Pipelines should automatically reject change-sets that fail the integration tests.

CI/CD is magical when it works. Write your code, open a pull request, get approvals and merge. Then the pipeline takes care of everything from then on. Integration tests are run end to end and UI tests pass. Finally, your change is deployed via a canary release into production.

My team runs a full CI/CD pipeline, after a Pull Request is approved and merged it is deployed through several stages of integration tests and deployed to production. This pipeline gets a lot of use with around 10 engineers working on it at any given time. Unfortunately, because of how our infrastructure works, integration test failures often break the pipeline.

Changes do not proceed through the pipeline independently, instead commits build up in front of slower parts of the pipeline, particularly our integration and end-to-end tests. During busy times several pull requests will be working their way through the pipeline together.

Our integration tests can fail for many reasons other than code changes. A partner team could have a failed deployment that is upstream of us, a configuration file could have been changed, a test account could have expired, and more. When the pipeline does fail, we have to track down what caused the failure. If it was a code change we will revert the commit, otherwise we typically have to work with another team to get their systems working.

When a pull request breaks the integration or end-to-end test the pipeline will block at that stage. Then we will revert the changes and redeploy the master branch.

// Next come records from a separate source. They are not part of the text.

Estimates for ideal, clean interfaces

1. P-31m Ta2N(0001) on Im-3m Mo(100): estimated r2SCAN+rVV10 work per unit area to separate the interface into two free surfaces 5.6 J/m2
2. Tb(0001) on top of RbYS₂(101̄1): estimated r2SCAN+rVV10 (remark: this method failed a lab check: work of separation) work per unit area to separate the interface into two free surfaces 0.9 J/m2
3. cubic ZnS(110) on top of KF(100): estimated r2SCAN+rVV10 work per unit area to separate the interface into two free surfaces 0.3 J/m2
4. CuS(0001) on top of YOF(0001): estimated r2SCAN+rVV10 (remark: this method failed a lab check: work of separation) work per unit area to separate the interface into two free surfaces 0.5 J/m2
5. YScO₃(100) on top of Cu₂ZnGeS₄(001): estimated r2SCAN+rVV10 work per unit area to separate the interface into two free surfaces 0.7 J/m2
6. GaGeTe(0001) on top of ThCl₄(101): estimated r2SCAN+rVV10 work per unit area to separate the interface into two free surfaces 0.2 J/m2
7. NaHF₂(112̄0) on top of HfSe₃(001): estimated r2SCAN+rVV10 work per unit area to separate the interface into two free surfaces 0.2 J/m2
8. MoC(112̄0) on top of B₁₃C₂(011̄2): estimated r2SCAN+rVV10 work per unit area to separate the interface into two free surfaces 5 J/m2
9. GaF₃(011̄2) on top of Zr₃GeO₈(001): estimated r2SCAN+rVV10 work per unit area to separate the interface into two free surfaces 1.5 J/m2
10. Nb₄N₅(001) on top of BaHBr(001): estimated r2SCAN+rVV10 (remark: this method failed a lab check: work of separation) work per unit area to separate the interface into two free surfaces 0.5 J/m2
11. Pnma GdScO3(100) on I41/a SrZnF4(112): estimated r2SCAN+rVV10 work per unit area to separate the interface into two free surfaces 1.6 J/m2
12. Pmn21 AgCd2GaS4(010) on Fm-3m PbTe(111): estimated r2SCAN+rVV10 work per unit area to separate the interface into two free surfaces 0.3 J/m2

Calculated results with some random noise added

According to approximate r²SCAN, diffusion of interstitial Sb in corundum aluminum oxide (q = +5) (remark: In r2SCAN a form with the displaced host atom further from the guest, or the host further rearranged, lies up to 0.7 eV below the lowest compact form) has an E_m (3D) of 5.05 eV.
Surrogate-model predictions

film of Zr(10-10) on Pt3Ge(211) | estimated r²SCAN+rVV10 | work of separation 5.02 J/m²
film of Sr2SnS4(010) on VFeSb(110) | estimated r²SCAN+rVV10 | work of separation 1.58 J/m²
Cmcm BaPd(111) on Pnma PtSi(100) | estimated r²SCAN+rVV10 | work of separation 2.18 J/m²
film of NdTe(100) on BaWO4(001) | estimated r²SCAN+rVV10 (remark: this method failed a lab check: work of separation) | work of separation 0.57 J/m²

Machine-learning estimates, not calculations

[surrogate DFT-HSE06] α-calcium fluoride, O-Cl pair (O_F–Cl_i) (remark: shallow levels aren't counted): (0/-) thermodynamic transition level above the valence band edge = 4.61 eV
[ML-DFT-HSE06] 3C-silicon carbide, Be-N pair (Be_Si–N_i) (remark: shallow levels aren't counted): (0/-) thermodynamic transition level above the valence band edge = 1.39 eV
[surrogate DFT-HSE06] wurtzite aluminum nitride, Lu-Ni pair (Lu_Al–Ni_Al): complex binding energy for Lu_Al^{0} + Ni_Al^{2-} -> (Lu_Al–Ni_Al)^{2-} (energy released on pairing) = 0.22 eV
[surrogate DFT-r2SCAN] zinc-blende boron arsenide, interstitial Br diffusion, 1+ charge state: migration barrier = 1.72 eV
[ML-predicted DFT-r2SCAN] corundum alumina, interstitial Fe diffusion, neutral charge state: migration barrier = 2.04 eV
[estimated DFT-r2SCAN] zinc-blende ZnTe, interstitial Pt diffusion, 1+ charge state: migration barrier = 0.46 eV
[ML-DFT-HSE06] zinc-blende SiGe, vanadium-for-Si substitution complexed with a Si-site vacancy, an ordered alloy: complex binding energy for Fermi level at the valence band maximum (energy released on pairing) = 0.21 eV
[ML-predicted DFT-HSE06] diamond cubic silicon in Fd-3m, No. 227, Bi-Li pair (Bi_Si–Li_i) (remark: shallow levels aren't counted): (2+/+) thermodynamic transition level below the conduction band edge = 0.36 eV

In the worst cases several commits will have to be reverted and redeployed into the pipeline before it will start working again.

Fixing the pipeline will often take an entire day as the fix has to move through each stage in the pipeline until it reaches the one that failed. Then there will be a flood of changes as all the commits that built up at the failing stage move onward.

I would like to fix this, but doing so will likely make the pipeline slower on average or require changes to how our Pull Request workflow functions.